2 secondsmemory limit per test

256 megabytesinput

standard inputoutput

standard outputVasya has recently developed a new algorithm to optimize the reception of customer flow and he considered the following problem.

Let the queue to the cashier contain *n* people, at that each of them is characterized by a positive integer *a*_{i} — that is the time needed to work with this customer. What is special about this very cashier is that it can serve two customers simultaneously. However, if two customers need *a*_{i} and *a*_{j} of time to be served, the time needed to work with both of them customers is equal to *max*(*a*_{i}, *a*_{j}). Please note that working with customers is an uninterruptable process, and therefore, if two people simultaneously come to the cashier, it means that they begin to be served simultaneously, and will both finish simultaneously (it is possible that one of them will have to wait).

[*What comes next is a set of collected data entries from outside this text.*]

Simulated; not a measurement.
{"formula": "KCdBr2F", "space_group": "P2_1/m", "property": "band gap", "method": {"name": "HSE06, without phonons or spin–orbit coupling, but for the values that name the coupling", "program": "dft"}, "notes": ["Coordinates of k are in the reciprocal axes of the conventional cell."], "structure": {"cell": {"a": 7.425, "b": 4.106, "c": 9.752, "beta": 113.71}, "sites": [["K", "2e", 0.24, 0.25, 0.1097], ["Cd", "2e", 0.0517, 0.25, 0.6847], ["Br", "2e", 0.2154, 0.25, 0.4756], ["Br", "2e", 0.7026, 0.25, 0.1545], ["F", "2e", 0.9284, 0.25, 0.85]], "relaxed_in": "r²SCAN+rVV10", "starting_structure": "a calculated one from the Alexandria database"}, "values": {"band_gap_eV": 4.45, "gap_type": "indirect", "valence_top_at": "zone-boundary point k = (0.5, 0, 0)", "conduction_bottom_at": "Γ", "least_direct_gap_eV": 4.62, "least_direct_gap_at": "Γ", "band_gap_with_spin_orbit_eV": 4.39}, "ground_state": {"method": "r²SCAN+rVV10", "program": "dft", "energy_above_hull_meV_per_atom": 34, "band_gap_eV": 3.79, "magnetic_order": "none"}, "notes_on_the_results": {"notes": ["The gap with spin–orbit coupling is HSE06's, less the 0.06 eV that the coupling takes from the gap in r²SCAN on this structure."], "on_the_method": {"known_error": "In our tests on ten ionic halides to which it gave 4 to 6 eV, HSE06 was 1.1 to 2.6 eV narrower than the measured band gap."}}, "run_times": {"this_property": ["HSE06 single point with band energies (10 atoms, 30 k-points, bands at 7 k-points): 14 s on 16 vCPUs (AMD EPYC).", "r²SCAN single point, 2 runs (10 atoms): 7 s (36 k-points) and 17 s (140 k-points) on 4 vCPUs (Intel Xeon).", "r²SCAN single point with band energies (10 atoms, 36 k-points, bands at 97 k-points): 11 s on 16 vCPUs (AMD EPYC).", "r²SCAN single point with band energies (10 atoms, 36 k-points, bands at 21 k-points): 5 s on 4 vCPUs (AMD EPYC).", "r²SCAN+SOC single point with band energies (10 atoms, 36 k-points, with a search for the band edges over many further k-points): 9 s on 16 vCPUs (AMD EPYC).", "Together these used 11 vCPU-minutes.", "Of these, the runs added for a study of the band edges with spin–orbit coupling (methods run: r²SCAN, r²SCAN+SOC) used 7.3 vCPU-minutes.", "A calculation may also rest on runs that weren't added for it."]}}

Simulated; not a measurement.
{"formula": "ScCrC2", "space_group": "P6_3/mmc", "property": "orbital make-up of the electronic states", "method": {"name": "r²SCAN, with Löwdin's projections of the states", "program": "our DFT code", "known_error": "In our tests on 61 crystals, our DFT code and VASP agreed within 0.05 eV on a centre and 1 point on a share nine times in ten, but another choice of orbitals often changes a share by 10 to 60% of itself, and typically moves a centre by 0.1 eV, or by 0.3 for an early metal's d and 0.7 for a metal's p."}, "notes": ["Our DFT code projects the states on free atoms' orbitals, made orthogonal by Löwdin's method, and our own script averages over energy, so counts and shares are approximate.", "A shell's centre is the mean energy of the middle 80% of its filled states, over all its element's atoms, and its marks are the means around their 10% and 90% points. Its count includes its share of the bonds, so a formally empty shell has one too.", "Energies are from the Fermi level, and states are counted down to −17 eV. A shell may have gaps between its marks, so its centre is a mean and needn't be a level. Weight in a distant band can pull a mark far out, and the centre too.", "Densities of states are of both spins, and are converged to about 5%, except beside narrow peaks and in dips. Those at the Fermi level are averaged over about 0.1 eV, so beside a steep edge they take in its tail.", "The rest of the states lies in shells that aren't named, such as most elements' outer s, or in no orbital, as between the atoms. Most metals' empty p shells aren't projected on, so their neighbours' counts and shares take in part of that weight.", "The d shell of Sc is wide enough to take in part of the neighbours' states, so its weight in the filled states and at the Fermi level can be too high.", "The remaining notes are on the crystal's structure and ground state.", "r²SCAN puts the magnetic metals Cr, Fe and Co too low in energy beside many of their compounds, so one that has been made can seem unstable, most of all where that element is among its competing phases.", "r²SCAN can give a metal moments that are too large, or that the real one lacks, and can choose the wrong order."], "structure": {"cell": {"a": 3.266, "c": 9.005}, "sites": [["Sc", "2a", 0, 0, 0], ["Cr", "2c", "1/3", "2/3", 0.25], ["C", "4f", "1/3", "2/3", 0.6652]], "relaxed_in": "r²SCAN", "starting_structure": "a calculated one from the Materials Project"}, "values": {"filled_shells": {"Sc 3d": {"electrons_per_atom": 1.8, "centre_eV": -3.37, "lower_mark_eV": -8.5, "upper_mark_eV": -0.5}, "Cr 3d": {"electrons_per_atom": 5.0, "centre_eV": -3.04, "lower_mark_eV": -7.8, "upper_mark_eV": -0.6}, "C 2p": {"electrons_per_atom": 3.3, "centre_eV": -5.15, "lower_mark_eV": -9.6, "upper_mark_eV": -2.4}}, "states_at_the_fermi_level_per_eV_per_atom": 0.37, "mean_states_per_eV_per_atom_in_ranges_from_the_fermi_level": {"−1.5 to 0 eV": 0.32, "−0.3 to 0 eV": 0.38, "0 to 0.3 eV": 0.46, "0 to 1.5 eV": 0.58}, "shares_at_the_fermi_level_percent": {"Cr 3d": 59, "Sc 3d": 25, "C 2p": 13, "the rest": 3}, "states_at_the_fermi_level_per_eV_per_atom_of_its_element": {"Sc 3d": 0.37, "Cr 3d": 0.86, "C 2p": 0.093}}, "ground_state": {"method": "r²SCAN", "program": "our DFT code", "energy_above_hull_meV_per_atom": 1, "magnetic_order": "antiferromagnetic"}, "notes_on_the_results": {"notes": ["Within 1.5 eV of the Fermi level the density of states, per eV and atom and averaged over about 0.1 eV, is highest (0.75) at the upper end of that range. Within 1.5 eV of the Fermi level it is lowest (0.26) at −1.00 eV."]}, "run_times": {"this_property": ["Our DFT code, r²SCAN single point with density of states (16 atoms, 308 k-points, 1,920-point k-mesh for the density of states, spin-polarised): 93 s on 16 vCPUs (Intel Xeon)."]}}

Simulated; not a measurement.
{"formula": "Ba2Zn2As2O", "space_group": "C2/m", "property": "band gap under pressure", "method": {"name": "r²SCAN, from cells of slightly less and more volume with the shape and atoms relaxed, at 0 K", "program": "dft", "known_error": "In our tests of r²SCAN on nine mostly stiff crystals without moments, the gap's dE/d ln V was on average 1.0 eV from the measured one and its dE/dP 7 meV per GPa, though a soft crystal's error per GPa can be many times that."}, "notes": ["The remaining notes are on the crystal's structure and ground state.", "The gap of an oxide of Zn, Cd, In or tetravalent Sn in r²SCAN is often half the real one."], "caution": "Some of these results are doubtful; see the notes after them.", "structure": {"cell": {"a": 12.228, "b": 4.127, "c": 7.495, "beta": 122.56}, "sites": [["Ba", "4i", 0.4558, 0, 0.7148], ["Zn", "4i", 0.1906, 0, 0.081], ["As", "4i", 0.1907, 0, 0.7293], ["O", "2a", 0, 0, 0]], "relaxed_in": "r²SCAN", "starting_structure": "a calculated one, made by putting other elements into a structure from the Materials Project or the Crystallography Open Database and relaxing it with the learned potential PET-OMat"}, "values": {"gap_slope_with_pressure_meV_per_GPa": -10.7, "gap_slope_with_log_volume_eV": 0.59, "least_direct_gap_slope_with_log_volume_eV": 0.2, "hydrostatic_bulk_modulus_GPa": 55.3}, "ground_state": {"method": "r²SCAN", "program": "dft", "energy_above_hull_meV_per_atom": 0, "band_gap_eV": 1.11, "magnetic_order": "none"}, "notes_on_the_results": {"notes": ["With 2% less and more volume (steps of 0.02 in ln V), and the shape and atoms relaxed, the pressure changes by +1.16 and −1.05 GPa, which is a bulk modulus of 55.3 GPa. Each 1% of volume changes a by 0.28%, b by 0.25% and c by 0.45%, and the angles too.", "The r²SCAN gap changes by −13 meV when squeezed and by +10 meV when stretched, so dE/d ln V is 0.59 eV and dE/dP is −10.7 meV per GPa.", "The least direct gap changes by −4 meV when squeezed and by +4 meV when stretched, so its dE/d ln V is 0.20 eV and its dE/dP is −3.7 meV per GPa.", "A slope of under 1 eV in the volume is within the method's error, so even its sign is unsure."]}, "run_times": {"this_property": ["r²SCAN relaxation in a fixed cell, 7 runs (7 atoms, 240 k-points): from 7 s (1 step) to 16 s (4 steps) on 16 vCPUs (AMD EPYC), summing to 89 s.", "r²SCAN single point with band energies, 3 runs (7 atoms, 60 k-points): from 12 s (bands at 64 k-points) to 13 s (bands at 74 k-points) on 4 vCPUs (AMD EPYC), summing to 37 s.", "Together these used 26 vCPU-minutes."]}}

Vasya used in his algorithm an ingenious heuristic — as long as the queue has more than one person waiting, then some two people of the first three standing in front of the queue are sent simultaneously. If the queue has only one customer number *i*, then he goes to the cashier, and is served within *a*_{i} of time. Note that the total number of phases of serving a customer will always be equal to ⌈*n* / 2⌉.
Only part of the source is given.